After the birds and the bees, this Friday it's the flowers.
The Flowerpot Men - Let's Go To San Francisco
The Flowerpot Men were a British studio band created by Ivy League songwriters John Carter and Ken Lewis to capitalize on 1967's flower power fad. The band name came from the same children's show that inspired Peter Gabriel to dress like a flowerpot on his head a few years later, plus there's that "flower"+"pot" pun. The single sleeve calls them "The Flower Potmen" and also misspells the city name as "San Fransisco"!. The singer is the legendary Tony Burrows and the keyboards and bass are played by future Deep Purple members Nick Simper and Jon Lord.
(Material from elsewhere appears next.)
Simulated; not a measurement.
{"material": "amorphous SiO₂/largely crystalline HfO₂ with an oxide layer of 50% B and 50% Ca, at 10.9×10¹⁴ cations/cm²", "family": "thinner and thicker dipole layers between amorphous silica and largely crystalline hafnia", "design": {"dopant": "B", "codopant": "Ca", "share": 50, "cations": 12}, "added_cations_1e14_per_cm2": {"B": 5.44, "Ca": 5.44}, "method": "Learned potentials made this structure. NEP89 quenched the two films, and PET-MAD relaxed them, and then, with every mass set to 25 u, melted the middle of the stack at 5000 K, held it at 3200 K for 4.5 ps, cooled it to 1400 K in 9 ps and then to 100 K, and relaxed it. r²SCAN at 500 eV (PAW, Γ point, dipole correction) then relaxed it for up to 12 steps, towards 0.12 eV/Å. Atoms tagged 0 stayed where the potentials put them, and those tagged 2 moved as one body. The undoped stacks' and crystalline oxides' values were calculated beforehand in the DFT code, with the same PAW files. A threshold shift is the vacuum step of a blank, which is the same stack with a layer of HfO₂, less this stack's. The blank's layer has as many cations as this one. What HSE06 adds to the blank is taken from a blank with eight. No cell was tested for whether bonds still join the silica to the hafnia.", "check_against_measurements": "At this dose the method failed its check. With La, Al and Y, mean shifts from the blank were 0.37 V off, where predicting no shift gives 0.29, though the three came out in the measured order. From the stack with no layer, which wasn't the check's zero, they were 0.20 V off. The measured values were interpolated or scaled from other doses, and the other elements and quantities are unchecked at this one. No measured shift was compared for B. No measured shift was compared for Ca.", "limits": "There is no silicon channel, gate metal or fixed charge, and the layer was put at the interface by hand. The potentials have no explicit long-range electrostatics. PET-MAD's energies favour large dipoles more than r²SCAN's do, so it probably exaggerates differences between layers. The slab's free faces can set its gap. The melt's height is fixed by an assumed volume for each oxide, which the added thickness mostly repeats.", "note": "This is one small glass. Its step scatters from glass to glass by 0.6 to 1.2 V, depending on the layer, so only the mean of many is a prediction. A state's shares are as the DFT code divides it among the atoms, and another division would give other shares.", "zero_of_the_shifts": "The blank only adds HfO₂ to HfO₂, which should shift nothing, yet its vacuum step lies 0.41 ± 0.05 V from that of the stack with no layer, for an unknown cause. So the zero of these shifts is unsure by about that much, and those from the blank were mostly more negative than the measured ones.", "threshold_shift_of_all_cells_V": {"mean": -0.853, "standard_error": 0.074, "cells": 128, "mean_from_the_stack_with_no_layer": -0.443}, "r2SCAN": {"vacuum_step_hafnia_less_silica_eV": -1.669, "slab_gap_eV": 3.034, "highest_filled_state_shares": {"O": 0.95, "Si": 0.04, "Hf": 0.0, "B": 0.0, "Ca": 0.02}, "lowest_empty_state_shares": {"O": 0.39, "Si": 0.0, "Hf": 0.61, "B": 0.0, "Ca": 0.0}, "threshold_shift_V": -0.045, "largest_force_left_eV_per_angstrom": 0.075, "dopants": {"B": {"effective_coordination_number": 2.97, "oxygen_bond_angstrom": 1.375, "share_of_its_oxygens_on_Si": 0.24, "share_of_its_oxygens_on_Hf": 0.59}, "Ca": {"effective_coordination_number": 4.72, "oxygen_bond_angstrom": 2.352, "share_of_its_oxygens_on_Si": 0.59, "share_of_its_oxygens_on_Hf": 0.32}}, "Si_O_Si_bridges": 42, "oxygens_on_one_Si": 13, "O_O_bonds": 0}, "structure_from_the_learned_potentials": {"cell_angstrom": [10.5, 10.5, 30.0], "elements": "O Si Si O O Si Si O O Si O O O O O O Si Si O O O O O Si O O O O O Si O O Si Si Si O O O O O Si O Si O O Si O Si O O O O O O Si Si Si O Si O Si O O O O O Si Si Si O O O O O O O Hf O O Hf Hf O Hf O Hf O O Hf O O O Hf O O Hf O Hf O O Hf O O O O Hf O O O Hf Hf O O O Hf O Hf O Hf O O O Hf O Hf O Hf O O O Hf O O Hf O O Hf O Hf O O O Hf O O B O B O B O Ca Ca O B O O O Ca O O B O Ca B O Ca O O Ca O O", "tags": "011101101001001000001100111100000101100011010011010001100011010011011000122121121211212112122221111211222212211222212111211221121211122122112122111111111111111111111111111", "positions_angstrom": [[3.617, 1.126, 7.531], [9.426, 0.674, 12.147], [8.292, 8.397, 15.038], [7.151, 0.294, 9.576], [2.63, 7.328, 5.704], [7.481, 0.346, 16.53], [3.318, 0.463, 11.074], [6.095, 4.151, 5.942], [8.02, 6.34, 10.958], [1.507, 3.139, 6.327], [9.418, 0.23, 6.158], [1.76, 8.112, 10.112], [2.141, 4.634, 6.088], [0.182, 6.115, 6.15], [6.24, 2.916, 10.291], [10.441, 2.784, 5.995], [6.279, 2.517, 6.132], [1.749, 6.162, 6.48], [7.219, 9.412, 7.01], [8.988, 1.961, 8.081], [2.274, 9.842, 11.654], [7.645, 8.473, 13.532], [2.459, 2.173, 5.43], [8.832, 9.543, 7.111], [6.218, 2.391, 12.946], [6.461, 9.864, 17.315], [8.004, 3.926, 12.185], [1.073, 5.891, 14.627], [9.32, 8.074, 6.715], [2.61, 7.685, 8.8], [4.846, 8.746, 6.471], [6.202, 2.205, 7.731], [6.778, 5.261, 6.932], [6.122, 9.655, 10.061], [9.443, 6.507, 7.086], [9.367, 1.27, 10.621], [4.684, 10.269, 10.456], [1.699, 2.822, 7.922], [9.465, 6.393, 8.718], [7.808, 2.2, 5.68], [0.089, 6.853, 13.801], [5.512, 4.863, 11.893], [3.26, 8.761, 6.248], [9.927, 8.148, 10.768], [5.09, 1.649, 5.415], [9.194, 1.832, 6.456], [2.756, 1.482, 9.936], [0.922, 8.728, 11.407], [9.324, 9.931, 8.61], [10.19, 5.386, 11.036], [3.969, 6.852, 9.114], [2.619, 8.9, 7.726], [6.53, 4.688, 8.432], [0.973, 7.688, 12.746], [6.336, 3.532, 11.835], [3.077, 2.262, 8.558], [6.088, 8.315, 7.377], [6.265, 6.781, 6.887], [9.526, 6.698, 10.259], [7.927, 0.029, 12.414], [3.602, 1.123, 5.9], [3.548, 1.29, 12.424], [8.343, 5.433, 6.587], [1.749, 6.509, 8.088], [9.856, 7.85, 14.937], [0.116, 4.564, 16.325], [5.746, 3.326, 8.809], [8.691, 0.806, 9.236], [8.828, 5.275, 11.958], [5.972, 8.356, 9.01], [3.092, 10.142, 5.398], [4.138, 3.494, 8.658], [0.73, 0.146, 18.815], [0.244, 7.891, 22.579], [0.292, 9.643, 24.534], [9.327, 5.994, 20.733], [1.658, 9.641, 23.059], [3.336, 0.505, 15.239], [5.997, 1.624, 18.75], [6.907, 2.634, 23.077], [0.148, 7.774, 20.466], [5.496, 0.889, 22.589], [8.088, 6.164, 19.209], [4.045, 3.019, 20.409], [9.499, 4.385, 24.169], [8.362, 0.556, 19.701], [8.351, 9.638, 24.599], [0.152, 4.44, 20.483], [5.498, 3.905, 16.182], [8.018, 4.384, 22.791], [4.606, 6.05, 17.076], [6.907, 6.135, 23.077], [3.094, 9.639, 24.593], [8.353, 6.138, 24.599], [1.658, 2.64, 23.056], [4.107, 8.166, 18.553], [5.329, 7.912, 20.331], [3.683, 4.01, 17.734], [2.356, 9.597, 16.935], [6.91, 9.636, 23.073], [9.302, 9.419, 20.891], [0.686, 2.882, 17.9], [5.537, 2.634, 24.55], [5.491, 4.384, 22.591], [1.657, 6.141, 23.059], [2.773, 7.891, 22.775], [6.69, 6.208, 20.942], [8.022, 7.886, 22.786], [9.497, 7.887, 24.169], [5.484, 4.478, 20.509], [1.622, 7.841, 19.012], [5.493, 7.88, 22.59], [8.352, 2.634, 24.602], [9.499, 0.888, 24.168], [5.538, 6.133, 24.55], [2.594, 9.7, 19.122], [0.242, 4.39, 22.578], [5.011, 1.204, 20.382], [4.252, 9.752, 20.481], [6.591, 7.502, 18.788], [0.294, 2.64, 24.535], [2.422, 2.877, 18.984], [6.604, 2.632, 20.957], [4.24, 4.388, 24.171], [5.536, 9.637, 24.54], [2.928, 6.292, 18.428], [1.288, 6.197, 21.072], [2.775, 0.889, 22.773], [3.426, 1.091, 18.789], [4.24, 7.887, 24.171], [4.244, 6.082, 20.096], [9.503, 4.507, 18.465], [10.384, 0.806, 20.448], [2.771, 4.393, 22.775], [0.293, 6.138, 24.536], [7.805, 2.507, 19.058], [0.246, 0.894, 22.577], [4.242, 0.887, 24.17], [1.43, 9.612, 20.946], [1.374, 2.54, 20.768], [8.024, 0.887, 22.782], [5.625, 8.032, 16.991], [3.095, 2.64, 24.586], [3.094, 6.141, 24.59], [8.114, 9.933, 20.425], [7.267, 7.524, 15.901], [0.958, 5.591, 15.964], [1.601, 6.372, 16.86], [7.461, 9.25, 12.435], [4.325, 8.908, 15.734], [7.935, 2.67, 14.339], [0.285, 8.577, 17.162], [6.603, 1.072, 15.366], [3.313, 9.824, 15.971], [0.032, 9.997, 12.216], [6.862, 9.534, 20.834], [9.819, 1.69, 13.316], [1.646, 0.744, 13.551], [8.24, 1.608, 17.25], [8.607, 9.828, 15.807], [4.691, 4.644, 16.908], [6.891, 4.41, 19.012], [5.624, 6.403, 10.395], [10.459, 3.981, 17.574], [9.4, 2.707, 20.365], [4.828, 1.844, 16.789], [6.603, 8.84, 11.431], [9.448, 7.589, 18.736], [5.201, 0.584, 13.682], [1.743, 4.794, 19.225], [9.287, 5.949, 13.359]]}, "structure_after_r2SCAN": {"cell_angstrom": [10.5, 10.5, 30.0], "elements": "O Si Si O O Si Si O O Si O O O O O O Si Si O O O O O Si O O O O O Si O O Si Si Si O O O O O Si O Si O O Si O Si O O O O O O Si Si Si O Si O Si O O O O O Si Si Si O O O O O O O Hf O O Hf Hf O Hf O Hf O O Hf O O O Hf O O Hf O Hf O O Hf O O O O Hf O O O Hf Hf O O O Hf O Hf O Hf O O O Hf O Hf O Hf O O O Hf O O Hf O O Hf O Hf O O O Hf O O B O B O B O Ca Ca O B O O O Ca O O B O Ca B O Ca O O Ca O O", "tags": "011101101001001000001100111100000101100011010011010001100011010011011000122121121211212112122221111211222212211222212111211221121211122122112122111111111111111111111111111", "positions_angstrom": [[3.617, 1.126, 7.531], [9.501, 0.679, 12.167], [8.703, 8.18, 14.803], [7.179, 0.304, 9.595], [2.63, 7.328, 5.704], [7.874, 0.123, 16.23], [3.367, 0.466, 11.072], [6.095, 4.151, 5.942], [8.094, 6.331, 10.988], [1.507, 3.139, 6.327], [9.418, 0.23, 6.158], [1.751, 8.183, 10.056], [2.141, 4.634, 6.088], [0.182, 6.115, 6.15], [6.238, 2.911, 10.288], [10.441, 2.784, 5.995], [6.279, 2.517, 6.132], [1.749, 6.162, 6.48], [7.219, 9.412, 7.01], [8.988, 1.961, 8.081], [2.345, 9.837, 11.658], [8.099, 8.288, 13.293], [2.459, 2.173, 5.43], [8.832, 9.543, 7.111], [6.278, 2.422, 12.943], [6.944, 9.589, 17.066], [8.07, 3.894, 12.103], [1.439, 5.642, 14.308], [9.32, 8.074, 6.715], [2.61, 7.685, 8.8], [4.846, 8.746, 6.471], [6.202, 2.205, 7.731], [6.778, 5.261, 6.932], [6.181, 9.638, 10.068], [9.443, 6.507, 7.086], [9.426, 1.245, 10.623], [4.768, 10.253, 10.544], [1.699, 2.822, 7.922], [9.465, 6.393, 8.718], [7.808, 2.2, 5.68], [0.381, 6.637, 13.634], [5.587, 4.888, 11.9], [3.26, 8.761, 6.248], [9.953, 8.169, 10.776], [5.09, 1.649, 5.415], [9.194, 1.832, 6.456], [2.79, 1.452, 9.924], [0.976, 8.744, 11.391], [9.324, 9.931, 8.61], [10.272, 5.386, 10.959], [3.969, 6.852, 9.114], [2.619, 8.9, 7.726], [6.53, 4.688, 8.432], [1.14, 7.597, 12.604], [6.392, 3.547, 11.819], [3.077, 2.262, 8.558], [6.088, 8.315, 7.377], [6.265, 6.781, 6.887], [9.571, 6.715, 10.251], [8.011, -0.022, 12.392], [3.602, 1.123, 5.9], [3.626, 1.313, 12.399], [8.343, 5.433, 6.587], [1.749, 6.509, 8.088], [10.256, 7.613, 14.834], [0.578, 4.233, 15.988], [5.746, 3.326, 8.809], [8.721, 0.81, 9.244], [8.932, 5.217, 11.904], [5.972, 8.356, 9.01], [3.092, 10.142, 5.398], [4.138, 3.494, 8.658], [1.172, -0.182, 18.489], [0.728, 7.592, 22.26], [0.776, 9.343, 24.215], [9.815, 5.697, 20.413], [2.142, 9.341, 22.74], [3.718, 0.302, 15.054], [6.468, 1.332, 18.452], [7.391, 2.334, 22.759], [0.625, 7.473, 20.151], [5.98, 0.589, 22.27], [8.567, 5.879, 18.895], [4.538, 2.71, 20.116], [9.983, 4.085, 23.851], [8.849, 0.272, 19.381], [8.835, 9.339, 24.28], [0.646, 4.146, 20.158], [6.151, 3.645, 15.941], [8.502, 4.084, 22.472], [5.131, 5.75, 16.788], [7.391, 5.836, 22.758], [3.578, 9.339, 24.275], [8.837, 5.839, 24.28], [2.142, 2.34, 22.738], [4.573, 7.865, 18.259], [5.809, 7.6, 20.028], [4.27, 3.664, 17.427], [2.81, 9.276, 16.664], [7.394, 9.336, 22.754], [9.779, 9.125, 20.575], [1.199, 2.603, 17.604], [6.021, 2.335, 24.231], [5.975, 4.084, 22.272], [2.141, 5.841, 22.74], [3.257, 7.592, 22.456], [7.18, 5.904, 20.63], [8.505, 7.586, 22.467], [9.981, 7.588, 23.85], [5.968, 4.176, 20.196], [2.083, 7.531, 18.677], [5.977, 7.58, 22.272], [8.836, 2.334, 24.284], [9.983, 0.588, 23.849], [6.022, 5.833, 24.231], [3.079, 9.386, 18.815], [0.725, 4.09, 22.259], [5.501, 0.884, 20.082], [4.735, 9.439, 20.177], [7.064, 7.216, 18.491], [0.778, 2.341, 24.216], [2.938, 2.586, 18.694], [7.095, 2.333, 20.644], [4.724, 4.089, 23.853], [6.02, 9.337, 24.222], [3.41, 5.999, 18.107], [1.775, 5.905, 20.747], [3.259, 0.589, 22.454], [3.902, 0.777, 18.497], [4.724, 7.588, 23.853], [4.74, 5.772, 19.78], [10.022, 4.244, 18.147], [10.87, 0.511, 20.13], [3.255, 4.093, 22.456], [0.777, 5.839, 24.217], [8.278, 2.22, 18.761], [0.73, 0.594, 22.258], [4.725, 0.588, 23.851], [1.913, 9.318, 20.621], [1.866, 2.236, 20.449], [8.508, 0.587, 22.464], [6.078, 7.792, 16.705], [3.578, 2.34, 24.267], [3.578, 5.842, 24.272], [8.597, 9.648, 20.105], [7.693, 7.259, 15.63], [1.418, 5.264, 15.63], [2.158, 5.954, 16.522], [7.689, 9.153, 12.336], [4.801, 8.717, 15.462], [7.941, 2.772, 14.407], [0.682, 8.45, 16.915], [6.912, 0.813, 15.124], [3.753, 9.59, 15.711], [0.113, 9.993, 12.248], [7.342, 9.263, 20.516], [9.875, 1.712, 13.314], [1.785, 0.79, 13.55], [8.647, 1.401, 16.917], [9.011, 9.626, 15.527], [5.276, 4.358, 16.639], [7.382, 4.12, 18.702], [5.63, 6.422, 10.41], [10.951, 3.683, 17.254], [9.894, 2.423, 20.044], [5.237, 1.577, 16.532], [6.719, 8.798, 11.407], [9.911, 7.317, 18.44], [5.456, 0.472, 13.374], [2.28, 4.487, 18.937], [9.508, 5.777, 13.319]]}, "run_times": ["melt and quench of 2 cells with the learned potential PET-MAD, 64 runs (171 atoms): 2,069 to 6,524 s each on 4 vCPUs (AMD EPYC, Intel Xeon).", "r²SCAN relaxation, 128 runs (171 atoms): 123 to 849 s each on 16 vCPUs (AMD EPYC, Intel Xeon).", "HSE06 single point, 4 runs (171 atoms): 473 to 707 s each on 16 vCPUs (AMD EPYC)."]}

I suspect that this song provided direct inspiration for Spinal Tap's "(Listen to the) Flower People" (video)
The Great Society - Somebody To Love
Translator - Today
The Jefferson Airplane's Surrealistic Pillow album was released in February 1967, so it's 40 years old now. Both of the hits from that album ("Somebody To Love" and "White Rabbit") came from Grace Slick's former band, the Great Society, but the former was the only one recorded while Grace was in the band. The Society's original version of "Somebody To Love" sounds like a demo for the Airplane's hit version, it's not quite as powerful, but also not as played to death on classic rock radio. Twenty years later, San Francisco's own Translator covered another Pillow tune, "Today", as a bonus track on their Everywhere That I'm Not compilation. Translator's four albums are set to be reissued on Wounded Bird later this year, but this cover isn't on any of them. One recent observer described Translator as "sort of a harder-rocking, less Stipe-y R.E.M.". This next S.F. Summer of Love cover song probably won't meet with this observer's approval.
The Golden Palominos - Omaha
This is a cover of a Moby Grape song from the 1985 Visions of Excess LP, with lead vocals by Michael Stipe of R.E.M. The Golden Palominos were a rotating cast headed by drummer Anton Fier (who probably thought those MIDI drums were a good idea), bassist Bill Laswell, and others. The guitars on this song by Henry Kaiser and Chris Stamey. Rolling Stone's album review of Visions said that this group had "enough combined hipness to make even a Moby Grape song sound cool and contemporary". I eschew any definition of "cool" that excludes Moby Grape. Their 1967 debut still sounds great in 2007, while this contempo 80s cover sounds silly and dated in spots (especially those spots with MIDI drums).
Pop Art Toasters - I Won't Hurt You
The Pop Art Toasters were a one-off duet with David Kilgour of the Clean and Martin Phillips of the Chills doing a 5-song EP of 60s covers. Hopefully this will put me back on the Translator observer's good graces. "I Won't Hurt You" was originally by the West Coast Pop Art Experimental Band in 1966, but I didn't hear the original version of this song until much later. The Pop Art Toasters EP is long out of print, but someone posted "I Won't Hurt You" just a few days ago.
"Dolphins, eskimos,.. it's all a bunch of tree hugging hippie crap!" - Eric Cartman
1 comment:
I once heard 8:05 on Muzak, which I found a bit insulting to a band that I admire. The Golden Palominos song is an even lesser cover.